*Selected text*
★ ★ ★ ★
Mandela, Bitburg, Self Destruction and Geo. Bush are all great fucking songs that hold up

alpaca bowl (Whiney G. Weingarten), Tuesday, 25 January 2011 03:01 (thirteen years ago) link

man it is hard not to vote for bright eyes

wee-based god (J0rdan S.), Tuesday, 25 January 2011 03:02 (thirteen years ago) link

Mosh is so much worse than Bright Eyes and Bright Eyes is like the worst

alpaca bowl (Whiney G. Weingarten), Tuesday, 25 January 2011 03:02 (thirteen years ago) link

Legendary K.O. and the Ramones are brilliant.

clemenza, Tuesday, 25 January 2011 03:03 (thirteen years ago) link

srsly. exactly what type of bullshit posturing are you doing when you say the Legendary KO track is the worst one, deej

alpaca bowl (Whiney G. Weingarten), Tuesday, 25 January 2011 03:03 (thirteen years ago) link

the Legendary K.O. certainly is a legendarily great rapper, he didn't at all just play pop culture mad libs with a mixtape freestyle in a way that pushed the buttons of a lot of lefty rock critics, no sir, that's why he's had such a long and rewarding career outside of that song.
★ ★ ★ ★
*What this exercise asks*
[1] List every title that the opening post of the song discussion describes as one of the great songs "that hold up".
[2] The final post in the song discussion sarcastically calls the Legendary K.O. "a legendarily great rapper". In one to three sentences, explain the grounds that post gives for its actual, unfavorable view.

*Data*
★ ★ ★ ★
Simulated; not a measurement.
{"material": "P31c Si₃N₄(10-10) on I4/mmm Ca₄Sb₂O(001)", "family": "junctions of semiconductors and insulators", "design": {"substrate": "Ca4Sb2O", "film": "Si3N4 P31c", "fit": 1}, "method": "One abrupt interface between two stoichiometric slabs in vacuum, at 0 K, with the film strained to the substrate. Indices are on the axes of each space group's standard setting. Each crystal was relaxed beforehand in r²SCAN+rVV10 in VASP. The learned potential PET-MAD ranked its faces and endings, and with D3 chose the arrangement, and but for magnetic metals and some other magnets set the film's thinning and inner displacements and each slab's far face, which DFT holds as they are. r²SCAN+rVV10 in our DFT code (PAW, 480 eV, dipole correction) relaxed up to 6 Å on each side of the interface, and the same atoms of each slab alone, for up to three pairs of endings. The values are those of the pair with the highest work of separation less the cost of its two cuts, which is the potential's less what the bare slabs gain in DFT. Band edges are those of the unstrained bulk crystals in HSE06, plus any spin–orbit shift from r²SCAN in VASP, lined up by the atoms' potentials in each slab's middle, and followed to the interface along any field there.", "check_against_measurements": {"summary": "The valence offsets were compared with published measurements on 103 pairs, whatever face was measured, and the conduction offsets on 40, many of them derived from measured gaps. They were 0.91 and 0.93 eV off (root mean square). Half of the valence offsets were within 0.38 eV, but 19 missed by over 1 eV, and the worst by 3.9 eV. Sorted afterwards, those with a face that is said to be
★ ★ ★ ★
*Numbered responses*
[1]
- Mandela
- Bitburg
- Self Destruction
- Geo. Bush

[2] The post's sarcasm conveys that he merely played pop culture mad libs with a mixtape freestyle, in a way that pushed the buttons of a lot of lefty rock critics. It also implies that he has not had a long and rewarding career outside of that song.